Later, the royal couple, each sporting the customary poppy flowers on their attire, removed their footwear, walked up a flight of around 30 steps and posed for the shutterbugs at the landing, then climbed another set of steps before finally proceeding inside the main temple.
The main temple houses an 11-feet towering statue of Lord Swaminarayan, an 18th century Hindu social reformer, whose disciples formed the Swaminarayan sect with followers worldwide. "The Prince and the Duchess offered flowers- a mix of roses jasmine and marigold and spent some time inside," Janakbhai Dave, the temple's spokesperson told PTI.
Dave, who accompanied the royal couple inside the temple, said the Prince was curious about its architecture. "The Prince wanted to know the technique involved in building such a large structure without the use of steel. He also wanted to know the process and the number of people involved in building the temple.
The ornately hand carved sandstone temple, consecrated on November 6 in 2005, was built without structural steel within a period of five years by around 11,000 people including 7,000 artisans.

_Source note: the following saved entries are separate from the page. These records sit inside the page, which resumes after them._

Calculated properties

| Crystal | Space group | Case | Theory | Remark | Result | lab value |
|---|---|---|---|---|---|---|
| Ag2CdZrSSe3 | #38 | - | DFT (PBEsol) | - | mean atomic volume 26 Å³ per atom | - |
| Ag2CdSiS2Se2 | C2 | +1.6% biaxial strain in the (001) plane | mBJ | - | calculated band gap 1.7 eV | - |
| Ru | - | (0001)-plane biaxial strain: -0.8% | DFT-LDA | - | mean atomic volume 13 Å³ per atom | unstrained Ru (P63/mmc): volume 13.57 Å³/atom (diffraction) |
| Ag2MnSeO6 | #146 | parallel spins | DFT (PBEsol) | - | net magnetic moment μ 0.3 Bohr magnetons per atom | - |
| MnFe6Ga6 | Immm | - | DFT (r2SCAN) | - | lattice parameter a 4.951 Å; cell parameter along the b axis 8.412 Å; length of lattice vector c 8.555 Å; ρ_calc 7.535 g/cm^3; average nearest-neighbour interatomic distance 2.510 Å | - |
| Ta4C5 | I4/m | - | DFT (r2SCAN) | - | mean atomic volume 12 Å³ per atom | - |
| HfSn2PtS8 | #156 | (0001)-plane biaxial strain: +3.6% | hybrid DFT (HSE06) | - | calculated direct gap E_g,dir 2.018 eV; median photon energy of the optical transitions 5.138 eV | - |
| C4H5N3Te | #2 | - | HSE03+SOC | - | calculated band gap 3.3 eV | - |
| MnAl2GeO6 | R3 | on the lattice of MnAl2SnO6 | hybrid DFT (HSE06) | - | G_VRH 90.40 GPa; E_Hill 229.8 GPa; C11 328.4 GPa; C12 130.2 GPa; C13 69.21 GPa; C33 317.4 GPa | - |
| 2H-TaTe2 | - | - | r²SCAN-L | - | electronic DOS in a window of about ±0.2 eV centered on the Fermi energy 0.932 states/eV per atom | - |
| Y4Ir3Au | #123 | pressurized to 1.5 GPa | r²SCAN-L | - | mean atomic volume 21 Å³ per atom | - |
| Cu2NiSn | P4/mmm | -4.5% uniaxial strain along [110] | DFT (PBEsol) | without LO-TO splitting | ω_max(Γ) 273 1/cm | - |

DFT results

We ran PBEsol on PdPtSi2 [P2_1/m] (biaxial ε∥ = -2%, (010) plane) and found that its volume per atom is 14.5 Å³/atom.
We ran Stillinger-Weber (force field) on CdSeTeZn [P3m1] and found that its volume per atom is 27.8 Å³/atom.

LiMgCoPb (F-43m) was studied in AM05 (remark: doubtful), where its largest spin moment on one atom equals 0.187 μB.
Within WC, AlCuF₆ (R3̄) is found to have a largest spin moment on one atom of 1.066 μB.
Within MS0, Sr₈RuIrO₁₂ (R3̄) is found to have a largest spin moment on one atom of 1.859 μB.
Within HSE06+D3(BJ), V₂Sn₃Se₁₀ (P3̄m1) is found to have a largest spin moment on one atom of 1.360 μB.
Ba₂LaRuO₆ (R3̄) (+0.8% uniaxial strain along [1-100]) was studied in r2SCAN, where its largest spin moment on one atom equals 2.099 μB, its energy relative to the unstrained cell equals 0.073 meV/atom and its uniaxial stress, positive in tension equals 0.648 GPa. In experiments on unstrained Ba2LaRuO6 (P-1), the ordered moment is 1.96 μB (powder, for Ru, neutron diffraction).
Dy₂O₃ (P3̄m1) was studied in r2SCAN, where its largest spin moment on one atom equals 4.833 μB.
K2MnSe2 (Ibam) was studied in r2SCAN+rVV10 (remark: not the ground state), where its largest spin moment on one atom equals 4.427 μB.
Ta₃NbCo₈Ga₄ (Pm3̄m) (spins alternating (110) planes) was studied in r2SCAN, where its largest spin moment on one atom equals 1.059 μB.
CuFeBr₂I₂ (P1) (+1% biaxial strain in the (001) plane) was studied in r2SCAN, where its largest spin moment on one atom equals 3.728 μB, its energy relative to the unstrained cell equals 0.171 meV/atom and its mean in-plane stress, positive in tension equals 0.077 GPa.
NiB₂SiO₆ (R3̄) was studied in r2SCAN, where its largest spin moment on one atom equals 1.713 μB.
Within PBEsol+SOC, EuHCl (P4/nmm) (+1% uniaxial strain along [110]) is found to have a largest spin moment on one atom of 6.601 μB and a largest orbital moment on one atom, in size of 0.126 μB.
Within HSE06, MnHg₃Se₄ (P4̄3m) (spins alternating (110) planes) is found to have a largest spin moment on one atom of 4.418 μB.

DFT results

According to GGA-PBEsol, Sb3O4I (space group P4/mmm) has a mh* (harmonic average over directions) of 1.325 m_0, a Voigt–Reuss–Hill shear modulus of 40.18 GPa, a Hill Young's modulus EH of 102.0 GPa, a stiffness matrix element C11 of 156.6 GPa and a stiffness matrix element C12 of 86.92 GPa.
According to r²SCAN, Mo2InKO8 (space group P-3m1) (remark: doubtful) has a mh* (harmonic average over directions) of 2.865 m_0.
According to r²SCAN, Li6SbAs (space group P4/nmm) (2 + 2 superlattice) has a mh* (harmonic average over directions) of 0.339 m_0.
At the r²SCAN level, Cu2InAlSSe3 (space group P1) shows a mh* (harmonic average over directions) of 0.434 m_0.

PBEsol predicts that ScIn2AlN4 (Cmmm) (remark: without LO-TO splitting) has a top zone-centre optical mode of 645 1/cm.
HSE06 predicts that CsCl-type IrGa (Pm-3m) (on the lattice of IrAl) has a theoretical band-gap energy of 0.00 eV.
Calculated properties

formula, space group, functional, remark, "energy of mixing ΔE_mix (reference states: In₄NPAs₂ and Al₄NPAs₂, both in space group Pmm2) [meV atom⁻¹]"
Al2In2NPAs2, Pmm2, revTPSS, doubtful: it includes the strain energy of another functional's geometry, 38.68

Calculated properties

Within rVV10, hexagonal GaN (P6_3/mmc) is found to have a cell parameter a of 3.228 angstrom, a length of lattice vector c of 7.088 angstrom, a mass density of 4.348 g/cc, a mean nearest-neighbor separation of 1.864 angstrom, a minimum first-shell distance around N of 1.864 angstrom and a maximum distance from N to its first-shell neighbors of 1.864 angstrom. Experimentally, GaN (wurtzite, P63mc) has a density of 6.1 g/cm³ (300 K).
trigonal RbAgI2 (P-3m1) (cell parameters taken from RbAgBr2) was studied in GGA-PBEsol, where its direction-averaged hole mass mh (harmonic mean) equals 0.618 m0.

Computed values

ordered Ge0.5SiSn0.5C(11-20) slab (P3m1), 7.0 Å thick layer by DFT-PBEsol -> E_surf 1.06 J/m^2
chalcopyrite LiInTe2 by PBE+D3(BJ) -> elastic modulus C44 17.58 GPa, ν (Hill average) 0.316, isotropic aggregate V_P 3.079 km s⁻¹, v_t (polycrystal) 1.598 km s⁻¹, elastic-constant Debye temperature T_D 167.8 K
Ag1 Se2 Sn1(11-20) slab (R-3m), 6.1 Å thick layer by DFT-PBE -> vacuum work function 4.66 eV
Na2ZnBr4 (Pnma) by DFT-PBEsol -> a 14.43 Å, b-axis lattice constant 8.525 Å, c-axis lattice parameter 6.699 Å; vs expt.: a = 14.463, b = 8.53, c = 6.766 Å (diffraction, on the paper's own axes)
Al2 Ga1 S1 Se2 (Cm) by PET-OMat-S+D3(BJ) (machine-learned potential) -> shear modulus (VRH average) 19.10 GPa, VRH-averaged elastic modulus E 47.68 GPa, largest normal-mode wavenumber at the simulation cell's Brillouin-zone center 463.2 cm-1
face-centered cubic Rh by AM05 -> average DOS within approximately ±0.4 eV of the Fermi level 1.345 states/eV per atom
ordered ZnSn0.5Si0.5O3 (Cm) by DFT-HSE06 -> computed E_gap 3.56 eV
Al3 Ni2, (0001) slab, ≈10-Å-thick layer by DFT-PBEsol -> a 4.003 Å, average nearest-neighbor distance ⟨d_NN⟩ 2.403 Å, thickness between the outermost atoms 8.131 Å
At the r2SCAN meta-GGA level, Na3TbDy2O6 in C2/m shows a ΔHf of -3.05 eV per atom. According to r2SCAN meta-GGA, tetragonal In2Pt2TiHfLi2 in P-4m2 has a ΔHf of -0.79 eV per atom. According to r2SCAN+rVV10, monoclinic thallium lead uranium telluride Tl2Pb3UTe6 in C2/m has a ΔHf of -0.58 eV per atom. At the r2SCAN+U+rVV10 level, Rb3MoBr6 in P21/c shows a ΔHf of -1.56 eV per atom. According to r2SCAN meta-GGA, orthorhombic KVO9S2 in P212121 has a ΔHf of -1.86 eV per atom. According to r2SCAN+U, triclinic Ni3ZnB4O10 in P1 has a ΔHf of -2.09 eV per atom. According to r2SCAN meta-GGA, tetragonal Mg-Rh-Au compound Mg3RhAu2 in P4/mmm has a ΔHf of -0.58 eV per atom. According to r2SCAN meta-GGA, tetragonal Hf-Co-Ag compound Hf4CoAg in P4/mmm has a ΔHf of -0.17 eV per atom. According to r2SCAN meta-GGA, rhombohedral magnesium chromium sulfide MgCr4S8 in R3m has a ΔHf of -0.98 eV per atom. At the r2SCAN meta-GGA level, La3Ni2Ga4 in C2/m shows a ΔHf of -0.60 eV per atom. At the r2SCAN+rVV10 level, monoclinic actinium indium plutonium telluride AcIn2PuTe4 in P2/m shows a ΔHf of -1.07 eV per atom. According to r2SCAN meta-GGA, cubic Ni-Zn compound Ni3Zn in Pm-3m has a ΔHf of -0.10 eV per atom. According to r2SCAN+rVV10, Cs3La2ErTe6 in C2/m has a ΔHf of -1.71 eV per atom. According to r2SCAN meta-GGA, orthorhombic Fe-Co compound Fe2Co in Cmcm has a ΔHf of -0.17 eV per atom. According to r2SCAN meta-GGA, tetragonal lanthanum nickel iridium arsenide La2NiIr4As3 in P-4m2 has a ΔHf of -0.80 eV per atom. At the r2SCAN meta-GGA level, cubic zirconium zinc nitride Zr6Zn6N in Fd-3m shows a ΔHf of -0.61 eV per atom. According to r2SCAN+U+rVV10, rhombohedral cesium sodium manganese chloride Cs3NaMnCl6 in R-3c has a ΔHf of -2.11 eV per atom. At the r2SCAN meta-GGA level, Cs3Sr2F7 in I4/mmm shows a ΔHf of -3.53 eV per atom. According to r2SCAN+rVV10, monoclinic gold gallium selenide AuGaSe2 in Cc has a ΔHf of -0.41 eV per atom. At the r2SCAN meta-GGA level, tetragonal hafnium niobium germanide HfNb2Ge2 in P4/mbm shows a ΔHf of -0.62 eV per atom. According to r2SCAN+U, triclinic CrZnSF5 in P1 has a ΔHf of -2.32 eV per atom. At the r2SCAN meta-GGA level, tetragonal Y-U-Pt compound YUPt6 in P4/mmm shows a ΔHf of -0.99 eV per atom. At the r2SCAN meta-GGA level, orthorhombic Ba-Sr-Cu compound BaSr2Cu in Pnna shows a ΔHf of 0.03 eV per atom. According to r2SCAN meta-GGA, monoclinic calcium scandium sulfide Ca2Sc3S6 in C2/m has a ΔHf of -2.30 eV per atom.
Q: What does LDA give for FeB-type titanium monosilicide [No. 62]?
A: The density of states within about 0.4 eV of the Fermi energy is 0.422 states/eV per atom.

Mg-doped Rh(110) (one substitutional dopant, site 4.0 Å below the surface) was studied in RPBE on rescaled rev-vdW-DF2 geometries (remark: the same calculation in rev-vdW-DF2 missed its lab check on pure metals), where its substitution energy (Mg taken from solid Mg, Rh returned to solid Rh) equals -0.87 eV and its segregation energy (from the like site 5.2 Å deep, negative if this site is favored) equals -0.06 eV.

Within r2SCAN+rVV10 on rescaled rev-vdW-DF2 geometries, Zn-doped Mo(111) (one substitutional dopant, site 0.7 Å below the surface) (remark: the same calculation in rev-vdW-DF2 missed its lab check on pure metals) is found to have a substitution energy (Zn taken from solid Zn, Mo returned to solid Mo) of -0.14 eV and a segregation energy (from the like site 5.2 Å deep, negative if this site is favored) of -1.10 eV.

r²SCAN run on Hg3Zn3SeS3Te2 in Cm finished: V/N = 26 A^3/atom
PBEsol+SOC run on L12 PtNi3 in Pm-3m finished: net magnetization = 0.5 Bohr magnetons per atom; vs expt.: saturation moment per atom = 0.38 μB (Cu3Au type (L1_2), ordered, annealed, ordered; extrapolated to 0 K)
HSE06 run on Ag3AsS4 (100) in I-42m, film thickness 8.4 Å finished: valence band maximum below the vacuum level = 6.5 eV
mBEEF run on In2Al8N8SbAs in P-4 (remark: doubtful: it includes the strain energy of another functional's geometry) finished: ΔE_mix vs. I-4 InAl4N4As and I-4 InAl4N4Sb = 6.185 meV per atom
GGA-PBEsol run on scandium nitride (Sc6N5) in C2/m finished: bulk elastic modulus = 175 GPa
BEEF-vdW run on ordered PdTeSe0.5S0.5 (100) in P21, film thickness 18.3 Å finished: workfunction = 5.0 eV
HSE06 run on ordered Hg0.25Zn0.75S (11-20) in P3m1, film thickness 5.8 Å finished: theoretical band-gap energy = 3.1 eV
r²SCAN run on strontium zinc phosphide (SrZn2P2) in I4/mmm, (101) face, film thickness 11.2 Å finished: theoretical minimum direct band gap = 1.337 eV; vs expt.: bulk SrZn2P2 (P-3m1): smallest direct gap = 1.89 eV (powder, diffuse reflectance)
GGA-PBEsol run on cesium gallium phosphide (CsGaP) in Immm, (100) face, film thickness 5.8 Å (remark: doubtful: the run may have ended in a false, metastable or unconverged electronic or spin state) finished: workfunction = 3.1 eV
vdW-DF-C09 run on tin gallium oxide (SnGa2O4) in Ama2, neutral tin vacancy defect, 42-atom supercell, elemental reference states (remark: doubtful: it includes the strain energy of another functional's geometry) finished: formation enthalpy = 4.1 eV
GGA-PBEsol run on BaLa3 intermetallic in P4/mmm, (110) face, film thickness 10.5 Å finished: workfunction = 2.6 eV
GAM run on sodium lithium telluride (NaLiTe) in Pnma, (010) face, film thickness 11.4 Å finished: surface energy = 0.3 J/m2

According to temple officials, the temple houses the idols of all the 24 incarnations of Hindu god Vishnu and has 208 sculptures of the almost all Indian deities.
Charles and Camilla have previously visited the Swaminarayan Mandir, said to be the largest traditional Hindu temple outside India, at Neasden in north-west London. Charles had also visited the London temple with the late Princess Diana. "The Prince said he wished he had more time to spend inside the temple.
He appreciated the architecture of the temple," said Dave. The Prince and the Duchess circumambulated once around the temple. All the time the royal heir chatted with the head priest Atmaswarup Swami and another priest. He seemed to be inquiring about the carved elephant sculptures on the "Gajendra Path".
The path enclosing the temple in its midst has a total of 148 life like stone elephants depicting tales from the ancient scriptures. The Duchess was extremely pleased and delighted to be able to visit the temple. "She seemed very happy," said a woman volunteer who guided the Duchess across the temple.
The Prince along with the Duchess is on a nine-day visit to India ahead of his trip to Sri Lanka where he is chairing the Commonwealth Heads of Government Meeting (CHOGM).